**INSTRUCTIONS FOR THE TASK:** In the message about a grad program on memetics, which forces are said to have been the only ones in WWII without religious figures accompanying their troops? Please answer in a few words.

Re: Grad program on memetics?

From: Ray Recchia (rrecchia@frontiernet.net)
Date: Sat 09 Oct 2004 - 01:22:45 GMT

  • Next message: Scott Chase: "Re: Grad program on memetics?"

    Scott,

    The point of the talk was religious belief is used in war to inspire troops and to justify violence. People who believe that God is on their side will for example will take extraordinary risks because they believe that God will protect them and even if they die they will be going to heaven. In the U.S. and other similar nations, the army pays ministers of various faiths to accompany troops into battle. They say prayers that inspire, and comfort those who have lost friends, finding religious justification for their deaths. In WWII, the only forces that didn't have religious figures accompanying their troops were the Soviets, who lost 27 million to the Germans. Hitler very consciously and very cynically co-opted Catholic and Protestant leaders. Eventually, Stalin realized that there was an advantage to having religious figures accompany his troops and brought them into his forces.

**EXERCISE DATA:**
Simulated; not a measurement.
{"formula": "La3Co2Sn4", "space_group": "C2/m", "property": "altermagnetism and spin splitting", "method": {"name": "r²SCAN", "program": "dft", "known_error": "Its classing of a given order agreed with a second analysis for all 137 antiferromagnets in our tests, so it is as sure as the calculated order and structure."}, "notes": ["In the calculated order, spins are opposed in half of the Co–Co pairs at 3.25 Å and in all at 4.62 Å. The real crystal's pattern can be another.", "The values leave out spin–orbit coupling.", "The remaining notes are on the crystal's structure and ground state.", "r²SCAN puts the magnetic metals Cr, Fe and Co too low in energy beside many of their compounds, so one that has been made can seem unstable, most of all where that element is among its competing phases.", "r²SCAN can give a metal moments that are too large, or that the real one lacks, and can choose the wrong order."], "caution": "The crystal's structure or ground state is in some doubt; see the notes after the results.", "structure": {"cell": {"a": 11.72, "b": 4.623, "c": 8.931, "beta": 105.94}, "sites": [["La", "2a", 0, 0, 0], ["La", "4i", 0.3726, 0, 0.313], ["Co", "4i", 0.3044, 0, 0.628], ["Sn", "4i", 0.0986, 0, 0.3962], ["Sn", "4i", 0.2916, 0, 0.9173]], "relaxed_in": "r²SCAN", "starting_structure": "a calculated one from the Alexandria database"}, "values": {"is_altermagnet": false, "largest_spin_moment_within_a_sphere_μB": 1.71}, "ground_state": {"method": "r²SCAN", "program": "dft", "energy_above_hull_meV_per_atom": 75, "magnetic_order": "antiferromagnetic"}, "notes_on_the_results": {"notes": ["It isn't an altermagnet, since a translation takes one spin's atoms to the other's, which makes the two spins' bands the same at every k-point. None of the orders that were searched is one.", "The remaining notes are on the crystal's structure and ground state.", "In its magnetic order, a distortion shifts atoms by up to 0.03 Å, which is averaged out in the structure that is given."]}}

**RESPONSE TO THIS TASK:** The Soviets